South Koreans, mourning Cheonan sinking, eye North with suspicion
South Koreans ended five days of mourning with a funeral for the 46 sailors killed in the still-unexplained Cheonan sinking last month. Many Koreans are struggling with how to respond if North Korea is found to have played a role in the attack on the naval vessel.
Seoul, South Korea — South Korea on Thursday laid to rest 46 sailors killed in the unexplained sinking of a warship last month, as Koreans wrestled with how the country should respond if North Korea is proved responsible.
Since the Korean peninsula split decades ago, South Koreans and their governments have tried to balance seeking reconciliation and taking a firm line against their hostile neighbor.
President Lee Myung-bak and his wife were among the thousands gathered for the funeral, which was held at a naval base south of Seoul. With TV stations broadcasting footage of the victims’ family members openly wailing and sobbing, it marked an emotional end to a five-day national mourning period.
What happens next is an open question. The cause of the explosion that split the Cheonan, a 1,200-ton naval corvette, in two, is still being investigated by a team of international experts examining the retrieved wreckage.
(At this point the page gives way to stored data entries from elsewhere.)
Relaxed structures from a DFT study of Y on Ga's site at the antiphase boundary on (110) in GaP (F-43m); after sliding sideways from the ideal structure

They can include metastable forms, forms that only their symmetry keeps from distorting, and reference structures, such as a clean host or a free molecule. Many lattices were held, and may come from another functional. Learned potentials proposed many of the starting structures, and made any amorphous part.

A periodic cell with the fault and a point defect at one site (107 Ga, 108 P and 1 Y atoms), relaxed in r2SCAN:
216
Lattice="0 10.9329 0 -11.5961 0 0 0 0 34.8195" pbc="T T T"
Ga -5.801 2.917 0.938
P -7.724 4.287 0.917
P -3.879 4.287 0.917
P -0.003 4.298 0.934
Ga -9.665 8.406 0.946
Ga -5.801 8.43 0.934
Ga -1.937 8.406 0.946
P -7.741 9.782 0.931
P -3.862 9.782 0.931
P -0.003 9.774 0.89
Ga -9.667 2.934 0.953
Ga -1.936 2.934 0.952
Ga -0.003 0.191 2.812
Ga -7.696 5.679 2.812
Ga -3.906 5.679 2.812
Ga -0.003 5.674 2.85
Ga -7.734 0.202 2.864
Ga -3.868 0.202 2.864
P -9.666 1.574 2.912
P -5.801 1.566 2.897
P -1.937 1.574 2.912
P -9.639 7.003 2.864
P -1.964 7.003 2.864
P -5.801 7.079 2.874
P -0.003 9.568 4.572
Ga -5.801 2.944 4.836
Ga -9.613 3.043 4.799
Ga -1.989 3.043 4.798
P -0.003 4.331 4.783
P -7.687 4.368 4.753
P -3.916 4.368 4.753
Ga -9.619 8.348 4.815
Ga -1.983 8.348 4.815
Ga -5.801 8.428 4.843
P -7.74 9.784 4.793
P -3.863 9.783 4.793
Y -0.001 0.334 6.558
Ga -7.69 0.072 6.825
Ga -3.911 0.071 6.825
P -5.8 1.493 6.766
P -9.377 1.733 6.781
P -2.223 1.732 6.78
Ga -7.719 5.544 6.809
Ga -3.882 5.544 6.809
Ga -0.003 5.553 6.807
P -9.653 6.948 6.773
P -1.948 6.948 6.773
P -5.801 6.98 6.77
Ga -0.002 9.402 8.63
P -5.801 2.577 8.695
P -9.63 2.655 8.748
P -1.971 2.655 8.749
Ga -7.7 4.047 8.698
Ga -3.902 4.047 8.698
Ga -0.003 4.028 8.667
P -9.65 8.009 8.713
P -1.95 8.01 8.713
P -5.8 8.061 8.7
Ga -7.747 9.457 8.669
Ga -3.853 9.457 8.669
Ga -9.672 1.127 10.621
Ga -5.799 1.13 10.616
Ga -1.926 1.127 10.621
Ga -9.647 6.585 10.631
Ga -5.799 6.639 10.646
Ga -1.951 6.585 10.631
P -0.001 10.689 10.649
P -0.001 5.249 10.683
P -7.701 5.258 10.711
P -3.897 5.258 10.71
P -7.735 10.709 10.67
P -3.864 10.709 10.67
P -9.664 2.518 12.554
P -5.798 2.504 12.559
P -1.933 2.518 12.554
Ga -7.723 3.875 12.606
Ga -3.874 3.875 12.606
Ga 0 3.883 12.595
P -9.665 7.991 12.552
P -5.798 8.012 12.573
P -1.931 7.992 12.552
Ga -7.738 9.362 12.599
Ga -3.859 9.362 12.599
Ga 0 9.365 12.591
Ga -5.797 1.147 14.504
Ga -9.665 1.158 14.502
Ga -1.929 1.158 14.502
P -7.73 5.256 14.518
P -3.865 5.256 14.518
P 0.001 5.257 14.513
Ga -9.663 6.623 14.494
Ga -5.797 6.622 14.5
Ga -1.932 6.624 14.494
P -7.735 10.726 14.521
P -3.86 10.726 14.521
P 0.001 10.724 14.52
P -9.663 2.526 16.439
P -5.796 2.523 16.438
P -1.93 2.526 16.44
Ga -11.594 3.893 16.439
Ga -7.729 3.891 16.441
Ga -3.864 3.891 16.441
P -9.663 7.988 16.437
P -5.797 7.989 16.44
P -1.93 7.988 16.437
Ga -11.595 9.356 16.44
Ga -7.731 9.354 16.439
Ga -3.862 9.354 16.439
Ga -9.661 1.157 18.377
Ga -5.796 1.157 18.377
Ga -1.93 1.157 18.377
P -11.594 5.26 18.362
P -7.728 5.259 18.363
P -3.863 5.259 18.363
Ga -9.661 6.623 18.377
Ga -5.796 6.624 18.379
Ga -1.93 6.623 18.377
P -11.594 10.725 18.361
P -7.729 10.725 18.36
P -3.863 10.725 18.36
P -9.661 2.524 20.32
P -5.796 2.523 20.32
P -1.931 2.524 20.32
Ga -11.594 3.889 20.28
Ga -7.728 3.889 20.28
Ga -3.864 3.889 20.281
P -9.661 7.991 20.319
P -5.796 7.992 20.321
P -1.931 7.991 20.319
Ga -11.594 9.357 20.28
Ga -7.729 9.357 20.28
Ga -3.863 9.357 20.28
P -11.594 5.247 22.199
P -7.728 5.247 22.2
P -3.863 5.247 22.2
P -11.594 10.714 22.199
P -7.729 10.714 22.2
P -3.863 10.714 22.2
Ga -9.661 1.139 22.252
Ga -5.796 1.139 22.252
Ga -1.931 1.139 22.252
Ga -9.661 6.606 22.251
Ga -5.796 6.606 22.252
Ga -1.931 6.606 22.251
P -9.66 2.592 24.169
P -5.795 2.591 24.169
P -1.93 2.592 24.169
Ga -11.593 4.008 24.208
Ga -7.727 4.008 24.208
Ga -3.863 4.008 24.208
P -9.661 8.057 24.169
P -5.795 8.057 24.169
P -1.93 8.057 24.169
Ga -11.593 9.474 24.206
Ga -7.728 9.474 24.208
Ga -3.862 9.474 24.208
Ga -11.594 0.086 26.048
Ga -7.729 0.085 26.052
Ga -3.863 0.085 26.052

And though the South Korean government has vowed to take strong countermeasures, it has avoided accusing the North.
Pointing fingers at North Korea
Many South Koreans, however, are already convinced that their neighbor is the culprit.
“When I first saw it on the news, I immediately thought, ‘It’s North Korea,’ ” says Park Sang-ik, owner of a fried chicken restaurant.
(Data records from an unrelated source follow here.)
Relaxed structures: Ga4Se3S

The S and Se atoms of Ga4Se3S were arranged in different patterns on the sites that they share. All patterns used one cell of 16 atoms with 8 of these sites, and the atoms and the lattice relaxed.

Ga4Se3S (P1), Cm order with 39% unlike pairs, relaxed in HSE06+D3 (VASP):
16
Lattice="3.7173 6.4398 0.0041 -7.4357 0.0007 -0.0016 -1.8576 1.0775 8.1409" pbc="T T T"
Ga -3.689 0.016 0.106
Ga -5.548 3.236 0.107
Ga -1.887 3.204 0.109
Ga -3.746 6.424 0.111
S -1.859 1.072 1.123
S -3.719 4.292 1.125
Se -5.577 1.072 1.268
Se 0 4.292 1.271
Se -7.437 2.15 4.637
Se -3.714 2.153 4.614
Se -5.573 5.373 4.615
Se -1.861 5.37 4.64
Ga -5.569 1.082 5.797
Ga -1.866 1.073 5.796
Ga -3.725 4.293 5.798
Ga 0.008 4.301 5.8

Ga4Se3S (P1), Cm order with 39% unlike pairs, relaxed in rVV10 (our DFT code):
16
Lattice="3.797 6.5798 0.0038 -7.597 0.0017 -0.0053 -1.8939 1.0986 7.9379" pbc="T T T"
Ga -5.668 3.31 0.144
Ga 0.029 6.599 0.149
Ga -1.931 3.274 0.151
Ga -3.831 6.564 0.15
S -1.903 1.096 1.186
S -3.803 4.387 1.186
Se -5.698 1.099 1.331
Se -0.001 4.388 1.335
Se -7.596 2.194 4.424
Se -3.789 2.198 4.396
Se -5.688 5.489 4.396
Se -1.899 5.483 4.428
Ga -5.684 1.105 5.607
Ga -1.905 1.092 5.609
Ga -3.805 4.383 5.609
Ga 0.013 4.394 5.612

Ga4Se3S (P1), Cm order with 39% unlike pairs, relaxed in r2SCAN+D3(BJ) (our DFT code):
16
Lattice="3.7092 6.4275 0.0038 -7.4209 0.0015 -0.0043 -1.8511 1.0737 7.9758" pbc="T T T"
Ga -3.682 0.017 0.115
Ga -5.538 3.232 0.115
Ga -1.885 3.198 0.122
Ga -3.74 6.413 0.122
S -1.858 1.071 1.141
S -3.714 4.285 1.141
Se -5.566 1.072 1.278
Se -0.001 4.285 1.282
Se -7.421 2.144 4.502
Se -3.702 2.148 4.479
Se -5.558 5.362 4.478
Se -1.856 5.357 4.506
Ga -5.554 1.079 5.662
Ga -1.861 1.068 5.666
Ga -3.716 4.283 5.665
Ga 0.011 4.292 5.666

Ga4Se3S (P1), Cm order with 39% unlike pairs, relaxed in r2SCAN+D3(BJ)-ATM (our DFT code):
16
Lattice="3.7129 6.434 0.0035 -7.4285 0.0015 -0.004 -1.8533 1.0746 8.0243" pbc="T T T"
Ga -3.687 0.017 0.11
Ga -5.544 3.235 0.109
Ga -1.886 3.202 0.116
Ga -3.744 6.419 0.116
S -1.859 1.072 1.134
S -3.717 4.29 1.134
Se -5.572 1.074 1.273
Se -0.001 4.29 1.277
Se -7.428 2.146 4.542
Se -3.707 2.15 4.521
Se -5.565 5.367 4.52
Se -1.858 5.362 4.546
Ga -5.56 1.079 5.703
Ga -1.862 1.069 5.706
Ga -3.72 4.287 5.706
Ga 0.01 4.296 5.707

Ga4Se3S (Cm), Cm order with 50% unlike pairs, relaxed in HSE06+D3 (VASP):
{"group": "Cm", "cell": {"a": 12.872, "b": 7.433, "c": 8.388, "beta": 104.8}, "sites": [["Ga", "2a", 0.0461, 0, 0.2903], ["Ga", "2a", 0.0479, 0.5, 0.2905], ["Ga", "2a", 0.4958, 0, 0.9884], ["Ga", "2a", 0.4978, 0.5, 0.9884], ["Ga", "4b", 0.2441, 0.247, 0.9887], ["Ga", "4b", 0.2944, 0.2527, 0.2909], ["S", "2a", 0.1415, 0, 0.8638], ["S", "2a", 0.2332, 0.5, 0.4153], ["Se", "2a", 0.1381, 0.5, 0.8434], ["Se", "2a", 0.2364, 0, 0.4363], ["Se", "4b", 0.388, 0.25, 0.8449], ["Se", "4b", 0.4863, 0.2504, 0.4343]]}

Ga4Se3S (Cm), Cm order with 50% unlike pairs, relaxed in rVV10 (our DFT code):
{"group": "Cm", "cell": {"a": 13.157, "b": 7.596, "c": 8.243, "beta": 105.35}, "sites": [["Ga", "2a", 0.0468, 0, 0.2949], ["Ga", "2a", 0.0486, 0.5, 0.295], ["Ga", "2a", 0.495, 0, 0.9832], ["Ga", "2a", 0.4971, 0.5, 0.9836], ["Ga", "4b", 0.2433, 0.247, 0.984], ["Ga", "4b", 0.2951, 0.2527, 0.2959], ["S", "2a", 0.1401, 0, 0.8543], ["S", "2a", 0.2346, 0.5, 0.4248], ["Se", "2a", 0.1365, 0.5, 0.8322], ["Se", "2a", 0.2379, 0, 0.4477], ["Se", "4b", 0.3863, 0.2501, 0.8339], ["Se", "4b", 0.4881, 0.2507, 0.4453]]}

Ga4Se3S (Cm), Cm order with 50% unlike pairs, relaxed in r2SCAN+D3(BJ) (our DFT code):
{"group": "Cm", "cell": {"a": 12.853, "b": 7.42, "c": 8.265, "beta": 104.98}, "sites": [["Ga", "2a", 0.0462, 0, 0.2911], ["Ga", "2a", 0.0481, 0.5, 0.2917], ["Ga", "2a", 0.4956, 0, 0.9872], ["Ga", "2a", 0.4976, 0.5, 0.9871], ["Ga", "4b", 0.2439, 0.2471, 0.9876], ["Ga", "4b", 0.2945, 0.2527, 0.2922], ["S", "2a", 0.1409, 0, 0.8601], ["S", "2a", 0.2337, 0.5, 0.4191], ["Se", "2a", 0.1376, 0.5, 0.8398], ["Se", "2a", 0.2368, 0, 0.4399], ["Se", "4b", 0.3874, 0.25, 0.8413], ["Se", "4b", 0.4869, 0.2506, 0.4379]]}

Ga4Se3S (Cm), Cm order with 50% unlike pairs, relaxed in r2SCAN+D3(BJ)-ATM (our DFT code):
{"group": "Cm", "cell": {"a": 12.863, "b": 7.426, "c": 8.317, "beta": 104.89}, "sites": [["Ga", "2a", 0.046, 0, 0.2903], ["Ga", "2a", 0.0479, 0.5, 0.2908], ["Ga", "2a", 0.4958, 0, 0.9881], ["Ga", "2a", 0.4977, 0.5, 0.988], ["Ga", "4b", 0.2441, 0.2471, 0.9884], ["Ga", "4b", 0.2944, 0.2527, 0.2913], ["S", "2a", 0.1412, 0, 0.8619], ["S", "2a", 0.2334, 0.5, 0.4173], ["Se", "2a", 0.1378, 0.5, 0.8416], ["Se", "2a", 0.2365, 0, 0.438], ["Se", "4b", 0.3878, 0.25, 0.843], ["Se", "4b", 0.4866, 0.2505, 0.4361]]}

Ga4Se3S (Cm), Cm order with 44% unlike pairs, relaxed in HSE06+D3 (VASP):
{"group": "Cm", "cell": {"a": 12.872, "b": 7.434, "c": 8.411, "beta": 105.03}, "sites": [["Ga", "2a", 0.0458, 0.5, 0.2903], ["Ga", "2a", 0.0489, 0, 0.2902], ["Ga", "2a", 0.4949, 0, 0.9893], ["Ga", "2a", 0.4976, 0.5, 0.9882], ["Ga", "4b", 0.2437, 0.2454, 0.9888], ["Ga", "4b", 0.2948, 0.2455, 0.2906], ["S", "2a", 0.1402, 0, 0.8619], ["S", "2a", 0.2341, 0, 0.4173], ["Se", "2a", 0.1377, 0.5, 0.8464], ["Se", "2a", 0.237, 0.5, 0.433], ["Se", "4b", 0.3873, 0.2498, 0.8452], ["Se", "4b", 0.4871, 0.2505, 0.434]]}

Ga4Se3S (Cm), Cm order with 44% unlike pairs, relaxed in rVV10 (our DFT code):
{"group": "Cm", "cell": {"a": 13.156, "b": 7.598, "c": 8.257, "beta": 105.62}, "sites": [["Ga", "2a", 0.4421, 0.5, 0.705], ["Ga", "2a", 0.4454, 0, 0.7047], ["Ga", "2a", 0.495, 0.5, 0.0173], ["Ga", "2a", 0.4978, 0, 0.0154], ["Ga", "4b", 0.1962, 0.2548, 0.7044], ["Ga", "4b", 0.2489, 0.2549, 0.0162], ["S", "2a", 0.2562, 0.5, 0.5724], ["S", "2a", 0.3532, 0.5, 0.1485], ["Se", "2a", 0.2532, 0, 0.556], ["Se", "2a", 0.3559, 0, 0.1642], ["Se", "4b", 0.0028, 0.2494, 0.5544], ["Se", "4b", 0.1064, 0.2506, 0.1663]]}

Ga4Se3S (Cm), Cm order with 44% unlike pairs, relaxed in r2SCAN+D3(BJ) (our DFT code):
{"group": "Cm", "cell": {"a": 12.853, "b": 7.422, "c": 8.278, "beta": 105.2}, "sites": [["Ga", "2a", 0.4429, 0.5, 0.7086], ["Ga", "2a", 0.446, 0, 0.7084], ["Ga", "2a", 0.4944, 0.5, 0.0134], ["Ga", "2a", 0.4971, 0, 0.0119], ["Ga", "4b", 0.1968, 0.2546, 0.708], ["Ga", "4b", 0.2482, 0.2546, 0.0125], ["S", "2a", 0.2572, 0.5, 0.5786], ["S", "2a", 0.3521, 0.5, 0.1423], ["Se", "2a", 0.2544, 0, 0.5632], ["Se", "2a", 0.3546, 0, 0.1572], ["Se", "4b", 0.0041, 0.2495, 0.562], ["Se", "4b", 0.1051, 0.2503, 0.1588]]}

Ga4Se3S (Cm), Cm order with 44% unlike pairs, relaxed in r2SCAN+D3(BJ)-ATM (our DFT code):
{"group": "Cm", "cell": {"a": 12.866, "b": 7.429, "c": 8.326, "beta": 105.13}, "sites": [["Ga", "2a", 0.443, 0.5, 0.7094], ["Ga", "2a", 0.4461, 0, 0.7092], ["Ga", "2a", 0.4943, 0.5, 0.0125], ["Ga", "2a", 0.497, 0, 0.0112], ["Ga", "4b", 0.1969, 0.2545, 0.7088], ["Ga", "4b", 0.2481, 0.2545, 0.0117], ["S", "2a", 0.2575, 0.5, 0.5805], ["S", "2a", 0.3518, 0.5, 0.1404], ["Se", "2a", 0.2547, 0, 0.5648], ["Se", "2a", 0.3544, 0, 0.1556], ["Se", "4b", 0.0044, 0.2495, 0.5637], ["Se", "4b", 0.1048, 0.2503, 0.1571]]}

Ga4Se3S (Pm), relaxed in HSE06+D3 (VASP):
{"group": "Pm", "cell": {"a": 6.439, "b": 3.72, "c": 8.43, "beta": 104.73}, "sites": [["Ga", "1a", 0.4992, 0, 0.9921], ["Ga", "1a", 0.5958, 0, 0.2928], ["Ga", "1b", 0.0005, 0.5, 0.9915], ["Ga", "1b", 0.1048, 0.5, 0.2921], ["S", "1b", 0.4747, 0.5, 0.4168], ["Se", "1a", 0.785, 0, 0.8488], ["Se", "1a", 0.9814, 0, 0.4352], ["Se", "1b", 0.2859, 0.5, 0.8476]]}

Ga4Se3S (Pm), relaxed in rVV10 (our DFT code):
{"group": "Pm", "cell": {"a": 6.579, "b": 3.8, "c": 8.243, "beta": 105.34}, "sites": [["Ga", "1a", 0.4977, 0, 0.9871], ["Ga", "1a", 0.5974, 0, 0.2989], ["Ga", "1b", 0.1066, 0.5, 0.2972], ["Ga", "1b", 0.9988, 0.5, 0.9856], ["S", "1b", 0.4777, 0.5, 0.4284], ["Se", "1a", 0.7808, 0, 0.8364], ["Se", "1a", 0.9855, 0, 0.4477], ["Se", "1b", 0.2829, 0.5, 0.8356]]}

Ga4Se3S (Pm), relaxed in r2SCAN+D3(BJ)-ATM (our DFT code):
{"group": "Pm", "cell": {"a": 6.433, "b": 3.716, "c": 8.313, "beta": 104.9}, "sites": [["Ga", "1a", 0.499, 0, 0.9912], ["Ga", "1a", 0.5961, 0, 0.2941], ["Ga", "1b", 0.0002, 0.5, 0.9902], ["Ga", "1b", 0.105, 0.5, 0.293], ["S", "1b", 0.4755, 0.5, 0.4203], ["Se", "1a", 0.7839, 0, 0.8454], ["Se", "1a", 0.9824, 0, 0.4384], ["Se", "1b", 0.2852, 0.5, 0.8444]]}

Even if the investigation is inconclusive, everyone will know North Korea was involved, he says. “It wasn’t Japan.”
Choi Doo-young thinks the truth probably won’t ever be let out, because doing so could prove disastrous for the South’s economy.
“If it turns out North Korea was behind it, all the foreign investors will leave,” says Mr. Choi, who works for his family’s auto-parts trading company.
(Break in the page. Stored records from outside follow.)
Relaxed structures from a DFT study of Ru substituting for Cu at the (101)[010] symmetric tilt grain boundary in θ-CuAl2

They can include metastable forms and reference structures, such as a clean host or a free molecule. Learned potentials proposed many of the starting structures, and made any amorphous part.

A periodic cell (Al64Cu31Ru), relaxed in r2SCAN:
96
Lattice="12.0028 0 0 0 12.0028 0 0 0 9.5995" pbc="T T T"
Al 2.025 0.948 0.009
Al 11.059 2.04 0.007
Al 0.937 9.974 0.009
Al 9.966 11.067 0.006
Cu 5.998 0.004 1.196
Ru 11.998 0.006 1.195
Cu 3.012 3.02 1.195
Cu 8.979 3.021 1.195
Cu 5.998 6.005 1.195
Cu 12 6.006 1.195
Cu 3.012 8.992 1.196
Cu 8.981 8.991 1.197
Al 9.967 0.945 2.381
Al 3.967 0.969 2.408
Al 0.934 2.037 2.386
Al 6.951 2.053 2.401
Al 5.04 3.966 2.398
Al 11.03 3.977 2.404
Al 8.036 5.047 2.396
Al 2.045 5.053 2.401
Al 3.959 6.966 2.398
Al 9.948 6.959 2.401
Al 0.961 8.039 2.403
Al 6.954 8.044 2.399
Al 5.046 9.956 2.399
Al 11.058 9.975 2.383
Al 8.027 11.039 2.405
Al 2.028 11.064 2.386
Cu 5.999 0.003 3.6
Cu 2.989 2.999 3.587
Cu 9.004 2.995 3.587
Cu 5.996 6.005 3.595
Cu 11.997 6.008 3.6
Cu 2.993 9.013 3.588
Cu 9.006 9.012 3.589
Cu 11.997 0.004 3.687
Al 2.059 0.972 4.808
Al 8.044 0.969 4.792
Al 5.052 2.061 4.795
Al 11.031 2.07 4.811
Al 0.961 3.958 4.788
Al 6.954 3.96 4.791
Al 3.954 5.042 4.795
Al 9.941 5.059 4.794
Al 2.052 6.954 4.793
Al 8.039 6.969 4.793
Al 5.042 8.051 4.793
Al 11.034 8.054 4.793
Al 0.961 9.941 4.809
Al 6.941 9.949 4.796
Al 3.953 11.042 4.788
Al 9.937 11.037 4.813
Cu 5.999 0.004 5.995
Cu 11.999 0.004 5.995
Cu 3.003 3.012 5.995
Cu 8.989 3.012 5.994
Cu 5.998 6.006 5.995
Cu 12 6.005 5.995
Cu 3.003 9 5.995
Cu 8.99 8.999 5.997
Al 3.952 0.971 7.199
Al 9.933 0.972 7.181
Al 0.961 2.07 7.179
Al 6.94 2.062 7.196
Al 5.04 3.961 7.196
Al 11.034 3.957 7.199
Al 8.04 5.045 7.197
Al 2.055 5.06 7.195
Al 3.953 6.966 7.198
Al 9.942 6.953 7.196
Al 0.961 8.052 7.2
Al 6.957 8.05 7.196
Al 11.032 9.941 7.183
Al 5.052 9.952 7.195
Al 2.06 11.04 7.178
Al 8.043 11.042 7.204
Cu 11.999 0.005 8.303
Cu 5.994 0.005 8.391
Cu 2.992 2.997 8.402
Cu 9.005 3 8.401
Cu 5.997 6.007 8.395
Cu 11.999 6.004 8.39
Cu 2.99 9.014 8.402
Cu 9.005 9.013 8.403
Al 8.025 0.973 9.582
Al 5.047 2.055 9.591
Al 0.961 3.974 9.586
Al 6.952 3.965 9.59
Al 3.96 5.046 9.591
Al 9.95 5.05 9.59
Al 2.045 6.961 9.591
Al 8.035 6.965 9.594
Al 5.04 8.046 9.594
Al 11.034 8.037 9.585
Al 6.949 9.956 9.589
Al 3.967 11.04 9.587

A periodic cell (Al112Cu55Ru), relaxed in r2SCAN with the first 28 atoms held:
168
Lattice="9.0021 -3.8423 0 6.0014 7.6847 0 0 0 26.5595" pbc="T T T"
Cu 6.043 -1.487 0
Al 4.078 0.1 0
Al 10.079 0.101 0
Al 1.006 0.968 0
Al 7.007 0.969 0
Cu 3.042 2.355 0
Cu 9.043 2.356 0
Al 7.079 3.943 0
Al 13.08 3.943 0
Al 4.006 4.811 0
Al 10.007 4.811 0
Cu 6.042 6.198 0
Al 8.067 -1.391 1.569
Al 5.066 2.451 1.569
Al 11.068 2.452 1.569
Al 8.067 6.294 1.569
Cu 8.968 -3.787 1.955
Cu 5.968 0.055 1.955
Cu 11.969 0.055 1.955
Cu 8.968 3.897 1.955
Cu 8.968 -3.787 24.604
Cu 5.968 0.055 24.604
Cu 11.969 0.055 24.604
Cu 8.968 3.897 24.604
Al 8.067 -1.391 24.991
Al 5.066 2.451 24.991
Al 11.068 2.452 24.991
Al 8.067 6.294 24.991
Al 2.099 1.59 2.367
Al 8.1 1.589 2.365
Al 5.098 5.432 2.368
Al 11.1 5.432 2.365
Al 3.967 0.08 3.504
Al 9.967 0.083 3.503
Al 6.967 3.924 3.503
Al 12.967 3.926 3.507
Cu 9 -2.254 3.816
Cu 6 1.587 3.812
Cu 11.999 1.593 3.81
Cu 9.002 5.433 3.809
Al 6.958 -0.757 4.175
Al 3.956 3.089 4.171
Al 9.958 3.087 4.176
Al 6.957 6.926 4.176
Al 2.05 1.593 5.361
Al 8.046 1.588 5.366
Al 5.044 5.431 5.358
Al 11.049 5.436 5.367
Cu 3.002 -0.756 5.695
Cu 9.004 -0.757 5.697
Cu 6 3.083 5.692
Cu 12.003 3.09 5.699
Al 5.054 0.74 6.044
Al 11.052 0.745 6.036
Al 8.048 4.584 6.029
Al 8.047 -3.097 6.051
Al 6.961 -0.75 7.241
Al 3.954 3.084 7.234
Al 9.958 3.097 7.229
Al 6.963 6.923 7.216
Cu 9.015 0.747 7.571
Cu 3.009 0.751 7.57
Cu 6.006 4.576 7.568
Cu 12.001 4.594 7.583
Al 3.967 -1.592 7.912
Al 9.965 -1.598 7.915
Al 6.964 2.233 7.903
Al 12.962 2.235 7.892
Al 8.05 -3.116 9.085
Al 11.056 0.737 9.102
Al 5.047 0.752 9.103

Choi says he’s even prepared for the possibility of war.
“I’m not sure how other young people feel, but if I got the call from my country, then I would go to war,” Choi says.
“My dad even said he would let me take time off from the company,” he adds, half-jokingly. “He would want to go too.”
Choi’s remarks are indicative of how South Korean attitudes toward the North have changed since two consecutive Seoul administrations championed a “sunshine” policy of engaging their neighbor.
Kim Jong-dae, editor of the Korean-language monthly Diplomacy & Defense In Focus, says South Koreans are growing weary of Pyongyang’s caustic rhetoric.
Recent news that North Korea has seized South Korean-owned buildings at a joint mountain resort on its soil, once an emblem of reconciliation, has also shaped attitudes toward the regime, Mr. Kim says.
If the North is found to be responsible for the Cheonan sinking, it’s unlikely that it would lead to all-out war, Kim says. But it could lead to the beginning of a new cold war with small-scale “local conflicts,” he adds. “This is a very dangerous situation.”
He thinks South Koreans would demand that their government take harsh economic action against Pyongyang, such as cutting off trade or closing a joint factory complex. They would also want an apology, Kim says, something the North has never offered.
“We have given them so much, but we get nothing in return but pain,” says Kim Kyoung-ja, expressing frustration about governments offering aid and incentives to North Korea despite its constant flouting of agreements.
Ms. Kim, who runs a convenience store, is pessimistic about the South’s options in responding if North Korea is found to have caused the sinking. “We can’t go to war,” she says. “It would be good if North Korea acknowledged what it did and apologized. But that won’t happen.”